Problem statement: According to the setup guide for the Aqara Wireless Remote Switch H1, what is the Zigbee device ID of the switch?

Reading passage:
Pair the Aqara WRS-R02 H1 double-rocker to Home Assistant via Zigbee2MQTT. All 12 actions, reliable MQTT triggers, and the silent ZHA quirk failure.

Aqara Wireless Remote Switch H1 (WRS-R02): Zigbee2MQTT Setup Guide

The WRS-R02 is one of those Aqara devices that looks dead simple but has a few specific traps: a ZHA quirk that fails silently, an action entity that disappears before your automation can catch it, and a pairing sequence that requires you to keep the device awake manually. Get past those three things and you have a battery-powered double-rocker that sticks anywhere, exposes twelve distinct button actions, and sends zero traffic outside your network.

This guide covers everything end-to-end: pairing via Zigbee2MQTT, the entities that appear in Home Assistant, how to wire button actions to automations reliably, and why ZHA is the wrong choice for this device.

What the WRS-R02 actually is

The full model name is Aqara Wireless Remote Switch H1 (Double Rocker). The Zigbee device ID is lumi.remote.b28ac1. It is battery-powered, with no wiring required — you peel the adhesive backing and stick it wherever you want a switch.

It is a Zigbee end device, not a router. That matters for one practical reason: it does not extend your Zigbee mesh. If you have a thin mesh with few mains-powered routers, don’t expect the WRS-R02 to help fill the gaps. Keep it within reliable range of your coordinator or a Zigbee router. For the broader picture on running Aqara Zigbee gear without the Aqara hub, see our guide to Aqara Zigbee devices in Home Assistant without a hub.

Provided data:
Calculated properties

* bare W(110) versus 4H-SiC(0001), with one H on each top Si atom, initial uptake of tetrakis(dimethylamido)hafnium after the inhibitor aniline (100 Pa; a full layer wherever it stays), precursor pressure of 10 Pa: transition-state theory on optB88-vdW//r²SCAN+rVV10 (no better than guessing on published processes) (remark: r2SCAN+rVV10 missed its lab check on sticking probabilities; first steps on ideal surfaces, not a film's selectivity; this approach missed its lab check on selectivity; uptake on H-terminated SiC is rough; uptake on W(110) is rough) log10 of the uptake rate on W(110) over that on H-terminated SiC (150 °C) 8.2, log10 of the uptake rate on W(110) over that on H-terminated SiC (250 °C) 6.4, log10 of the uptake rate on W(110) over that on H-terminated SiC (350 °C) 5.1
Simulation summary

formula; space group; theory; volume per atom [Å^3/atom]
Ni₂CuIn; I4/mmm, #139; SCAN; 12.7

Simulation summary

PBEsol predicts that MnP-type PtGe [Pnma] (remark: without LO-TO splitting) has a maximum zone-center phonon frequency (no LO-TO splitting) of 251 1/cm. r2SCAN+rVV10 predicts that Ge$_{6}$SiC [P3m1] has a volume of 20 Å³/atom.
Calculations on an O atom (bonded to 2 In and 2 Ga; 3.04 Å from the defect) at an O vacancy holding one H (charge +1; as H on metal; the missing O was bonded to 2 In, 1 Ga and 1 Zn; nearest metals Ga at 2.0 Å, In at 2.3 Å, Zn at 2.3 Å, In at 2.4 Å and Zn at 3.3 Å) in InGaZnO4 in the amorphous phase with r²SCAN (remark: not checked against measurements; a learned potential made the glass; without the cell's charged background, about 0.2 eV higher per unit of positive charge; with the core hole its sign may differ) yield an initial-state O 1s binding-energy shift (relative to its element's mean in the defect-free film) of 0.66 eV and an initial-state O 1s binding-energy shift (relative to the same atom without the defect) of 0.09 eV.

Task answer: lumi.remote.b28ac1